• [Task details]: Once the line containing "589, thickness: 500" is found, set down that line and each one after it exactly, through the end of the entries.

(Record set begins)

compound  symmetry  case  functional  remark  result  experimental value
chalcopyrite LiInTe₂  -  gap: G0W0, wavelength: 589, thickness: 500  r2SCAN+rVV10 with independent particles and G0W0's gap, where absorption reaches 1 per μm  -  photon energy at which absorption reaches 1 per μm 2.81 eV  -
La₆Al₁₄Sn₁₈Ge₂Sb₁₉  P3̄m1  -  r2SCAN meta-GGA  -  formation energy -0.39 eV per atom  -
ilmenite-type ZnSiO3  R-3  -  r2SCAN meta-GGA  without LO-TO splitting  highest zone-center phonon frequency 794 cm⁻¹  -
NiSi₂  Fm3̄m  -  r2SCAN meta-GGA  -  phonon-limited resistivity at 300 K along the best direction in r2SCAN 11.69 μΩ cm; ratio of the highest to the lowest resistivity by direction in r2SCAN 1.00; phonon-limited resistivity at 77 K by Ziman's formula in r2SCAN 1.43 μΩ cm; rise of the phonon-limited resistivity with temperature at 300 K in r2SCAN 0.391 % per K; Drude lifetime of the electrons at 300 K in r2SCAN 14.6 fs; plasma energy in r2SCAN 5.36 eV  plasma energy 4.6 eV
Cu₃GeTa₂NbO₁₁  C222₁  -  Boltzmann equation in the hybrid HSE06  -  share of the lattice thermal conductivity that is tunnelling between modes in HSE06 at 300 K 37 %; mean width of the phonons, as a share of their frequency, in HSE06 at 300 K 5.6 %; mean lattice thermal conductivity at 300 K by the Boltzmann equation in HSE06 2.09 W/(m K)  -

(Record set ends)

• [Response area]:
chalcopyrite LiInTe₂  -  gap: G0W0, wavelength: 589, thickness: 500  r2SCAN+rVV10 with independent particles and G0W0's gap, where absorption reaches 1 per μm  -  photon energy at which absorption reaches 1 per μm 2.81 eV  -
La₆Al₁₄Sn₁₈Ge₂Sb₁₉  P3̄m1  -  r2SCAN meta-GGA  -  formation energy -0.39 eV per atom  -
ilmenite-type ZnSiO3  R-3  -  r2SCAN meta-GGA  without LO-TO splitting  highest zone-center phonon frequency 794 cm⁻¹  -
NiSi₂  Fm3̄m  -  r2SCAN meta-GGA  -  phonon-limited resistivity at 300 K along the best direction in r2SCAN 11.69 μΩ cm; ratio of the highest to the lowest resistivity by direction in r2SCAN 1.00; phonon-limited resistivity at 77 K by Ziman's formula in r2SCAN 1.43 μΩ cm; rise of the phonon-limited resistivity with temperature at 300 K in r2SCAN 0.391 % per K; Drude lifetime of the electrons at 300 K in r2SCAN 14.6 fs; plasma energy in r2SCAN 5.36 eV  plasma energy 4.6 eV
Cu₃GeTa₂NbO₁₁  C222₁  -  Boltzmann equation in the hybrid HSE06  -  share of the lattice thermal conductivity that is tunnelling between modes in HSE06 at 300 K 37 %; mean width of the phonons, as a share of their frequency, in HSE06 at 300 K 5.6 %; mean lattice thermal conductivity at 300 K by the Boltzmann equation in HSE06 2.09 W/(m K)  -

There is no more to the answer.